In another configuration of the invention the contact-making connections are made as small contact-making plates.
On the one hand, a large cross section can be implemented and the flexibility in the region of the flexible sections is ensured by the litz wire which is easy to bend by the electrical conductor being made as an especially uninsulated litz wire. Omitting the jacketing yields the maximum possible flexibility.
Advantageously the contact-making connections, especially for parallel connections, have a smaller line cross section than the electrical conductor, by which the installation space in the region of the cell connections can be kept as small as possible.
To the extent the contact-making connections for connection to the positive pole are formed from a material, especially aluminum, which is other than the material, especially copper or nickel-coated steel, of the contact-making connections for connection to the negative pole, on the one hand high quality contact-making is achieved and due to the minimum possible corrosion problems in the combination of metals with unequal electrochemical voltage potential, long service life of the contact-making connections is ensured. Advantageously the small contact-making plates are made of roll-bonded strip. An embodiment is especially preferable in which the contact-making connections can be welded to the positive pole and/or the negative pole.
In another alternative embodiment, the contact-making connections have a positive pole connection side and a negative pole connection side, the positive pole connection side being formed from a material, especially aluminum, other than the material, especially copper, of the negative pole connection side. In this way, only one type of contact-making connection need be produced; this benefits the production costs of the contact-making connections.
The technical measure that the contact-making connections are attached to the electrical conductor or a litz wire by joining sites in the form of nonpositive connections, especially weld or crimp connections, ensures a connection between the electrical conductor and the contact-making connections which is reliable even with strong vibrations and/or impacts. To the extent at the same time material linking of the contact-making connections to the positive pole and/or negative pole of the energy storage units takes place, preferably by welding, a disruption by breaking the electrical connection is essentially precluded. In this application, laser or ultrasonic welding is regarded as an especially effective welding technology, preferably the transition to the energy storage units taking place by laser welding and the contact-making connections to the line, especially a litz wire, taking place by ultrasonic welding.
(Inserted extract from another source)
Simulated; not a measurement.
{"formula": "Mn5Pd6Au", "space_group": "Immm", "property": "orbital make-up of the electronic states", "method": {"name": "r²SCAN, with Löwdin's projections of the states", "program": "our DFT code", "known_error": "In our tests on 61 crystals, our DFT code and VASP agreed within 0.05 eV on a centre and 1 point on a share nine times in ten, but another choice of orbitals often changes a share by 10 to 60% of itself, and typically moves a centre by 0.1 eV, or by 0.3 for an early metal's d and 0.7 for a metal's p."}, "notes": ["Our DFT code projects the states on free atoms' orbitals, made orthogonal by Löwdin's method, and our own script averages over energy, so counts and shares are approximate.", "A shell's centre is the mean energy of the middle 80% of its filled states, over all its element's atoms, and its marks are the means around their 10% and 90% points. Its count includes its share of the bonds, so a formally empty shell has one too.", "Energies are from the Fermi level, and states are counted down to −12 eV. A shell may have gaps between its marks, so its centre is a mean and needn't be a level. Weight in a distant band can pull a mark far out, and the centre too.", "Densities of states are of both spins, and are converged to about 5%, except beside narrow peaks and in dips. Those at the Fermi level are averaged over about 0.1 eV, so beside a steep edge they take in its tail.", "These states are calculated without spin–orbit coupling, which would split Au 5d.", "The remaining notes are on the crystal's structure and ground state.", "r²SCAN can give a metal moments that are too large, or that the real one lacks, and can choose the wrong order.", "r²SCAN's large moments on Mn made several metals' volumes over 5% too large in our tests."], "caution": "Some of these results are doubtful; see the notes after them.", "values": {"filled_shells": {"Mn 3d": {"electrons_per_atom": 5.4, "centre_eV": -3.37, "lower_mark_eV": -4.9, "upper_mark_eV": -1.6}, "Pd 4d": {"electrons_per_atom": 9.4, "centre_eV": -3.1, "lower_mark_eV": -5.1, "upper_mark_eV": -1.4}, "Au 5d": {"electrons_per_atom": 9.7, "centre_eV": -4.63, "lower_mark_eV": -5.8, "upper_mark_eV": -2.0}}, "states_at_the_fermi_level_per_eV_per_atom": 0.18, "mean_states_per_eV_per_atom_in_ranges_from_the_fermi_level": {"−1.5 to 0 eV": 0.66, "−0.3 to 0 eV": 0.23, "0 to 0.3 eV": 0.14, "0 to 1.5 eV": 0.46}, "shares_at_the_fermi_level_percent": {"Mn 3d": 27, "Pd 4d": 16, "Au 5d": 3, "the rest": 55}, "states_at_the_fermi_level_per_eV_per_atom_of_its_element": {"Mn 3d": 0.12, "Pd 4d": 0.057, "Au 5d": 0.054}}, "structure": {"cell": {"a": 4.036, "b": 7.369, "c": 12.102}, "sites": [["Mn", "2a", 0, 0, 0], ["Mn", "4i", 0, 0, 0.3375], ["Mn", "4j", 0.5, 0, 0.1697], ["Pd", "4h", 0, 0.2653, 0.5], ["Pd", "8l", 0, 0.2416, 0.1692], ["Au", "2d", 0.5, 0, 0.5]], "relaxed_in": "r²SCAN", "starting_structure": "a calculated one from the Alexandria database"}, "ground_state": {"method": "r²SCAN", "program": "our DFT code", "energy_above_hull_meV_per_atom": 0, "magnetic_order": "antiferromagnetic"}, "notes_on_the_results": {"notes": ["Within 1.5 eV of the Fermi level the density of states, per eV and atom and averaged over about 0.1 eV, is highest (1.35) at the upper end of that range. Within 1.5 eV of the Fermi level it is lowest (0.10) at +0.40 eV.", "The rest of the states lies in shells that aren't named, such as most elements' outer s, or in no orbital, as between the atoms. At the Fermi level it is so large that the named shells are a poor description. Most metals' empty p shells aren't projected on, so their neighbours' counts and shares take in part of that weight."]}, "run_times": {"this_property": ["Our DFT code, r²SCAN single point with density of states (24 atoms, 135 k-points, 864-point k-mesh for the density of states, spin-polarised): 4.0 min on 16 vCPUs (Intel Xeon)."]}}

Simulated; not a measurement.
{"formula": "Ba4Au2In", "space_group": "Cmmm", "property": "electric field gradients and quadrupole couplings", "method": {"name": "r²SCAN", "program": "dft", "known_error": "In our tests on 74 crystals, 83 quadrupole couplings of various elements lay typically 10% from the measured ones, and within 25% four times in five, though small ones can be far off."}, "notes": ["The gradients are for atoms at rest. Vzz is the tensor's principal value of largest size. A coupling is the size of eQVzz/h, for the isotope's tabulated quadrupole moment Q (Stone, IAEA, INDC(NDS)-0833, 2021). A site's number counts its element's sites in the structure's order. The gradients are calculated with harder PAW data than usual, which can change the gradients at elements other than Au by about a tenth.", "Spin–orbit coupling is left out, which can move the gradients at and beside Au and In. In our tests it moved some heavy elements' by next to nothing, and Bi's in Bi₂Se₃ by over half."], "caution": "Some of these results are doubtful; see the notes after them.", "structure": {"cell": {"a": 8.247, "b": 11.49, "c": 5.696}, "sites": [["Ba", "4e", 0.25, 0.25, 0], ["Ba", "4h", 0.2541, 0, 0.5], ["Au", "4j", 0, 0.249, 0.5], ["In", "2a", 0, 0, 0]], "relaxed_in": "r²SCAN", "starting_structure": "a calculated one from the Alexandria database"}, "values": {"sites": {"Ba1": {"Vzz_1e21_V_per_m2": 8.72, "asymmetry": 0.7, "isotope": "137Ba", "quadrupole_coupling_size_MHz": 49.8, "highest_NQR_line_MHz": 26.8}, "Ba2": {"Vzz_1e21_V_per_m2": -1.39, "asymmetry": 0.83, "isotope": "137Ba", "quadrupole_coupling_size_MHz": 7.93, "highest_NQR_line_MHz": 4.4}, "In": {"Vzz_1e21_V_per_m2": 8.89, "asymmetry": 0.2, "isotope": "115In", "quadrupole_coupling_size_MHz": 166, "highest_NQR_line_MHz": 27.6}}}, "ground_state": {"method": "r²SCAN", "program": "dft", "energy_above_hull_meV_per_atom": 60, "magnetic_order": "none"}, "notes_on_the_results": {"notes": ["At Au, a coarser mesh of k-points changes the gradient by 10%.", "By Löwdin's projections, Au's d orbitals hold 9.73 electrons, and dxy + dx²−y² − (dxz + dyz)/2 − dz² is 0.00, with z along the axis of Vzz. These counts move charge from anions to cations, so they compare only between sites with like neighbours, and to about 0.03 electron. A positive imbalance makes Vzz more positive, but uneven p orbitals, which aren't counted, often outweigh it.", "At Ba1, Ba2 and In, a coarser mesh of k-points may change the gradient by up to a quarter, or by 0.04 × 10²¹ V/m² where it is small.", "Where the asymmetry is near 1, Vzz's sign and axis say little."]}, "run_times": {"this_property": ["r²SCAN single point with electric field gradients, 2 runs (7 atoms, 800 eV cutoff): 43 s (672 k-points) and 75 s (1,536 k-points) on 16 vCPUs (Intel Xeon).", "r²SCAN single point (7 atoms, 360 k-points): 54 s on 4 vCPUs (Intel Xeon).", "Together these used 35 vCPU-minutes."]}}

This yields a uniform connection with minimum or the smallest possible contact resistance.
Advantageously, at one of the joining sites there is a cell voltage tap conductor, especially welded on at the same time, in order to obtain reliable and noise-free information about the state of each energy storage unit in a charging process and during operation.
Other advantages, features and details of the invention will become apparent from the following description of preferred exemplary embodiments and using the drawings.
Along the litz wire 1 small contact- making plates 2, 2′ are joined by joining sites 3, as a result of which permanent and intimate electrical contact is established between the small contact- making plates 2, 2′ and the litz wire 1.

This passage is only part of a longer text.